Fundamentals of Accelerated Computing with CUDA C/C++
Overall, this course equips participants with the foundation skills and knowledge required to write efficient CUDA code, manage GPU memory, and leverage the full potential of GPU acceleration for their applications. The fundamentals course covers the following key topics:
CUDA Memory Management: Users learn the essential CUDA memory management techniques that are crucial for optimising accelerated applications.
Concurrency and CUDA Streams: The course also explores how to identify and harness the potential for concurrency within accelerated applications and how to leverage CUDA streams to exploit this concurrency effectively.

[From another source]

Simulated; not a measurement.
{"material": "amorphous Ta₀.₆Dy₀.₄O₂.₁ on 4H-SiC", "family": "amorphous insulators on GaN and silicon carbide", "design": {"channel": "4H-SiC", "host": "Ta", "guest": "Dy", "share": 0.4, "nitrogen": 0}, "what": "one cell of amorphous Ta₀.₆Dy₀.₄O₂.₁", "formula": "Dy12Ta18O63", "method": "Quenched from the melt with the learned potential PET-MAD, which also gave the vibrations, and relaxed with its cell in r²SCAN (our DFT code). The gap with vibrations is from one snapshot, so its difference from the gap at rest is noisy. A gap is at Γ. It passes over one filled level for every 20 anions, and up to as many empty ones that are spread over fewer than ten atoms. The optical permittivity is from r²SCAN in VASP.", "check_against_measurements": {"summary": "Barriers for holes were compared with 18 photoemission values from three groups, mostly of simple oxides on GaN. A change of insulator within one group's values was 0.63 eV off, against 1.03 eV for predicting no change, but among the metal oxides alone it was hardly better than predicting no change. Barriers for electrons failed the same check (1.6 eV off, no better than no change), and oxynitrides, the interface's own dipole and the other properties are unchecked.", "properties": {"barrier for holes": {"bar": "missed, with an error in a change of 0.63 eV, where 0.5 was allowed and predicting no change gives 1.03", "least_change_taken_as_resolved": "0.65 eV"}}, "failed": {"barrier for electrons": "an error in a change of 1.63 eV, against a bar of 0.50 and 1.60 for predicting no change"}}, "known_limit": "Against 12 measured cases on GaN and SiC, ten of this method's conduction edges were within about 0.8 eV, as often high as low. MgO's was about 3 eV too low, and that of an oxide of Al and Ti 1.5 eV too high. So a change in the barrier for electrons between insulators was no better than predicting none. Where our DFT code holds a lanthanide's 4f shell in the core, it uses pslibrary's PAW files with an added f projector. That projector was set by agreement with VASP, so a repeat in VASP isn't wholly independent.", "caveats": ["The learned potential treated Dy as Y. DFT has Dy with its 4f shell in the core, so the edges leave out any 4f levels.", "By our own rule, a cell is partly crystallised if its cations' strongest Bragg peak is over half a perfect crystal's. Glassy ones have 0.15 to 0.4 of it, and some lie between.", "The hybrid's gaps of these glasses can miss those of real films by about 2 eV either way. Silica's is 9.9 eV against a measured 8.9 (Afanas'ev and Stesmans, 2000), and MgO's barriers on GaN are 2.3 eV for holes and 0.1 for electrons, against a measured 1.2 and 2.8 (Supardan and colleagues, 2019)."], "quench_ps": 13.8, "partly_crystallised": false, "density_g_cm3": 7.314, "optical_permittivity_zz": 3.472, "gap_ev": {"r2scan": 4.129, "hse06": 5.221, "dielectric_dependent_pbe0": 6.349, "dielectric_dependent_pbe0_with_vibrations": 6.189}, "cations": {"Dy": {"anions_around": 6.667, "median_bond_angstrom": 2.317}, "Ta": {"anions_around": 5.444, "median_bond_angstrom": 1.927}}, "largest_force_left_ev_angstrom": 0.036, "structure_from_learned_potential": {"lattice_angstrom": [[11.203, 0.0, 0.0], [0.0, 11.203, 0.0], [0.0, 0.0, 11.203]], "sites_fractional": [["Dy", 0.7201, 0.9174, 0.4853], ["O", 0.9955, 0.5357, 0.7849], ["Ta", 0.5372, 0.2156, 0.4322], ["Dy", 0.2178, 0.9065, 0.7171], ["O", 0.8849, 0.0498, 0.1327], ["Dy", 0.2641, 0.216, 0.2157], ["Ta", 0.2035, 0.9466, 0.0296], ["Ta", 0.7406, 0.3835, 0.5352], ["O", 0.884, 0.3946, 0.6222], ["Dy", 0.2401, 0.2258, 0.6084], ["O", 0.8406, 0.2775, 0.3635], ["O", 0.4688, 0.6048, 0.036], ["Ta", 0.0771, 0.4773, 0.6213], ["O", 0.1266, 0.842, 0.5415], ["O", 0.2166, 0.8072, 0.9001], ["O", 0.6967, 0.4057, 0.8581], ["O", 0.0764, 0.869, 0.0858], ["Ta", 0.0289, 0.2775, 0.3774], ["O", 0.0329, 0.3357, 0.9726], ["O", 0.2915, 0.0217, 0.8772], ["Ta", 0.3987, 0.1484, 0.9162], ["O", 0.1963, 0.4575, 0.1321], ["Dy", 0.9316, 0.8705, 0.2125], ["O", 0.2333, 0.6362, 0.4454], ["O", 0.4576, 0.407, 0.9086], ["O", 0.6346, 0.4408, 0.1089], ["O", 0.2697, 0.0323, 0.1623], ["O", 0.617, 0.3529, 0.3823], ["Ta", 0.5887, 0.4923, 0.9629], ["Ta", 0.7834, 0.1258, 0.2654], ["O", 0.8893, 0.9399, 0.5846], ["Dy", 0.2366, 0.3911, 0.9212], ["O", 0.432, 0.2535, 0.5581], ["Ta", 0.847, 0.6553, 0.4852], ["O", 0.0954, 0.0905, 0.0013], ["O", 0.035, 0.6294, 0.0033], ["Ta", 0.1765, 0.7835, 0.389], ["Ta", 0.6898, 0.785, 0.0053], ["O", 0.8597, 0.1863, 0.9144], ["Ta", 0.3308, 0.5993, 0.5896], ["O", 0.9451, 0.4845, 0.2065], ["O", 0.3182, 0.2494, 0.0284], ["O", 0.0892, 0.6992, 0.2589], ["O", 0.18, 0.6079, 0.6934], ["O", 0.0721, 0.9268, 0.3498], ["O", 0.6654, 0.1062, 0.4157], ["O", 0.4697, 0.6726, 0.5125], ["O", 0.243, 0.4377, 0.5747], ["O", 0.0919, 0.3364, 0.7159], ["O", 0.7476, 0.7217, 0.5947], ["Ta", 0.0742, 0.5652, 0.1511], ["Dy", 0.6832, 0.1042, 0.9855], ["O", 0.1241, 0.0576, 0.6315], ["O", 0.6609, 0.2515, 0.5961], ["Ta", 0.0224, 0.99, 0.5111], ["O", 0.2551, 0.5896, 0.9116], ["O", 0.4847, 0.0635, 0.0326], ["O", 0.052, 0.2365, 0.2103], ["O", 0.3335, 0.7666, 0.6456], ["O", 0.4358, 0.167, 0.3091], ["O", 0.0422, 0.4227, 0.454], ["O", 0.8558, 0.0018, 0.3525], ["Dy", 0.5232, 0.3399, 0.7256], ["O", 0.6657, 0.6448, 0.9001], ["O", 0.5766, 0.822, 0.1149], ["O", 0.3229, 0.8513, 0.362], ["O", 0.7177, 0.9261, 0.9264], ["O", 0.0378, 0.7994, 0.7725], ["O", 0.3381, 0.8335, 0.0846], ["O", 0.327, 0.2565, 0.7864], ["O", 0.6514, 0.4868, 0.6229], ["O", 0.9897, 0.1576, 0.4832], ["Dy", 0.4642, 0.9554, 0.207], ["Ta", 0.3689, 0.7152, 0.9629], ["O", 0.4709, 0.7687, 0.8499], ["O", 0.781, 0.5178, 0.4142], ["O", 0.4376, 0.5315, 0.7014], ["Ta", 0.4389, 0.8618, 0.5188], ["O", 0.9928, 0.6236, 0.5505], ["Ta", 0.0955, 0.6679, 0.8419], ["Dy", 0.7666, 0.4196, 0.2392], ["O", 0.5434, 0.904, 0.3886], ["Dy", 0.8942, 0.364, 0.8227], ["O", 0.5731, 0.8706, 0.6198], ["O", 0.5522, 0.1777, 0.8454], ["O", 0.3551, 0.9921, 0.5787], ["O", 0.8195, 0.7543, 0.0989], ["Dy", 0.5814, 0.6813, 0.6967], ["O", 0.8421, 0.7737, 0.3732], ["O", 0.1943, 0.2391, 0.4013], ["O", 0.8088, 0.2524, 0.1378], ["Ta", 0.9706, 0.1918, 0.0446], ["O", 0.6508, 0.0685, 0.1866]]}, "structure_after_r2scan": {"lattice_angstrom": [[11.278, -0.165, 0.146], [-0.165, 11.335, -0.236], [0.146, -0.236, 11.048]], "sites_fractional": [["Dy", 0.7205, 0.9052, 0.4814], ["O", 0.0021, 0.5327, 0.7885], ["Ta", 0.5399, 0.2067, 0.4408], ["Dy", 0.2238, 0.9092, 0.717], ["O", 0.9015, 0.0525, 0.1398], ["Dy", 0.2723, 0.2131, 0.2261], ["Ta", 0.2064, 0.9477, 0.0284], ["Ta", 0.7364, 0.3842, 0.5429], ["O", 0.8764, 0.3957, 0.6282], ["Dy", 0.2323, 0.2315, 0.6141], ["O", 0.843, 0.2645, 0.3596], ["O", 0.4719, 0.6134, 0.0353], ["Ta", 0.0733, 0.4782, 0.6196], ["O", 0.1289, 0.8419, 0.5465], ["O", 0.2293, 0.8102, 0.8961], ["O", 0.7138, 0.4035, 0.879], ["O", 0.0775, 0.8686, 0.0794], ["Ta", 0.0261, 0.2672, 0.3773], ["O", 0.0431, 0.3328, 0.974], ["O", 0.2967, 0.0264, 0.8773], ["Ta", 0.3979, 0.1575, 0.9207], ["O", 0.1988, 0.4711, 0.1332], ["Dy", 0.9298, 0.8626, 0.2065], ["O", 0.2299, 0.638, 0.4402], ["O", 0.4691, 0.4159, 0.9131], ["O", 0.6402, 0.4723, 0.1225], ["O", 0.2658, 0.0347, 0.1676], ["O", 0.62, 0.3414, 0.3857], ["Ta", 0.6029, 0.5018, 0.9676], ["Ta", 0.7824, 0.115, 0.2628], ["O", 0.8872, 0.9336, 0.5831], ["Dy", 0.2484, 0.4021, 0.9398], ["O", 0.4254, 0.2537, 0.5615], ["Ta", 0.8491, 0.6499, 0.4835], ["O", 0.0998, 0.0858, 0.996], ["O", 0.0336, 0.6305, 0.0064], ["Ta", 0.1751, 0.7822, 0.3894], ["Ta", 0.6763, 0.801, 0.9859], ["O", 0.8714, 0.179, 0.9089], ["Ta", 0.3275, 0.5985, 0.5825], ["O", 0.9387, 0.4829, 0.2051], ["O", 0.3225, 0.2609, 0.0402], ["O", 0.084, 0.7009, 0.2571], ["O", 0.1791, 0.6112, 0.6902], ["O", 0.0671, 0.9205, 0.3558], ["O", 0.663, 0.0977, 0.4196], ["O", 0.468, 0.6674, 0.503], ["O", 0.2375, 0.4396, 0.5672], ["O", 0.0802, 0.3327, 0.7009], ["O", 0.7443, 0.7181, 0.5904], ["Ta", 0.0696, 0.5643, 0.1513], ["Dy", 0.6802, 0.1202, 0.9797], ["O", 0.1277, 0.0594, 0.6392], ["O", 0.6517, 0.2524, 0.5989], ["Ta", 0.0262, 0.986, 0.5195], ["O", 0.2599, 0.5981, 0.9138], ["O", 0.4797, 0.0798, 0.0373], ["O", 0.0609, 0.2398, 0.2082], ["O", 0.3366, 0.7645, 0.6461], ["O", 0.4388, 0.1576, 0.3144], ["O", 0.0363, 0.4159, 0.4509], ["O", 0.8353, 0.9815, 0.3375], ["Dy", 0.5115, 0.3441, 0.726], ["O", 0.6664, 0.6463, 0.8879], ["O", 0.5637, 0.8335, 0.1012], ["O", 0.3209, 0.8515, 0.3599], ["O", 0.7066, 0.9428, 0.9143], ["O", 0.044, 0.7986, 0.7834], ["O", 0.3338, 0.8395, 0.0899], ["O", 0.3228, 0.2661, 0.7952], ["O", 0.6464, 0.4858, 0.635], ["O", 0.9841, 0.1408, 0.4758], ["Dy", 0.4613, 0.9613, 0.2095], ["Ta", 0.3774, 0.7213, 0.9679], ["O", 0.4864, 0.7761, 0.856], ["O", 0.7815, 0.5069, 0.4194], ["O", 0.4284, 0.532, 0.6943], ["Ta", 0.4411, 0.8541, 0.5147], ["O", 0.99, 0.6192, 0.5532], ["Ta", 0.1023, 0.6707, 0.8461], ["Dy", 0.765, 0.4062, 0.2379], ["O", 0.5453, 0.894, 0.382], ["Dy", 0.9055, 0.359, 0.8276], ["O", 0.5722, 0.8642, 0.6162], ["O", 0.5475, 0.1868, 0.8433], ["O", 0.3623, 0.9847, 0.5798], ["O", 0.8042, 0.7787, 0.0788], ["Dy", 0.5752, 0.6795, 0.6926], ["O", 0.8467, 0.7584, 0.3663], ["O", 0.1887, 0.2337, 0.4091], ["O", 0.8038, 0.2425, 0.129], ["Ta", 0.9774, 0.1863, 0.0403], ["O", 0.6502, 0.0675, 0.1783]]}, "run_times": ["r²SCAN and HSE06 on the channel's crystal in our DFT code (8 atoms): 8 s on 16 vCPUs (Intel Xeon).", "melt, quench and vibrations of the glass with PET-MAD, 6 runs (93 atoms): 1,343 to 2,155 s each on 4 vCPUs (AMD EPYC).", "r²SCAN relaxation of the glass in our DFT code, 6 runs (93 atoms): 147 to 464 s each on 16 vCPUs (AMD EPYC, Intel Xeon).", "levels of the glass in our DFT code, once with HSE06 and twice with dielectric-dependent PBE0, 6 runs (93 atoms): 203 to 456 s each on 16 vCPUs (AMD EPYC, Intel Xeon).", "melt and quench of the insulator on the channel with PET-MAD, 10 runs (273 atoms): 717 to 4,980 s each on 16 vCPUs (AMD EPYC, Intel Xeon).", "r²SCAN relaxation of the stack in our DFT code, 10 runs (369 atoms): 202 to 320 s each on 16 vCPUs (AMD EPYC)."]}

Profiling Tools: Users also gain proficiency in using both command line and visual profiling tools. Profiling is a critical step for monitoring and optimizing CUDA code, ensuring that it performs as expected.
Accelerating CUDA C++ Applications with Multi-Card GPUs
The Multi-Card CUDA course builds upon the fundamentals course and is designed to empower users to fully harness the capabilities of multiple GPU cards within a single node. This advanced course addresses the primary challenges of managing memory transfers and concurrency and covers:
Concurrent CUDA Streams: Users learn how to use concurrent CUDA streams effectively to overlap memory transfers with GPU computation and optimise the utilisation of the GPUs.
Scaling Workloads: The course provides insights into utilizing all available GPUs on a single node to efficiently scale workloads across these GPUs, allowing for increased parallel processing and faster computations.
Copy/Compute Overlap: Users explore how to combine the use of copy/compute overlap techniques with multiple GPUs for improved performance and efficiency.
Nsight™ Systems Visual Profiler: The course teaches how to use the NVIDIA Nsight™ Systems Visual Profiler timeline to observe opportunities for improvement and assess the impact of the techniques covered during the workshop.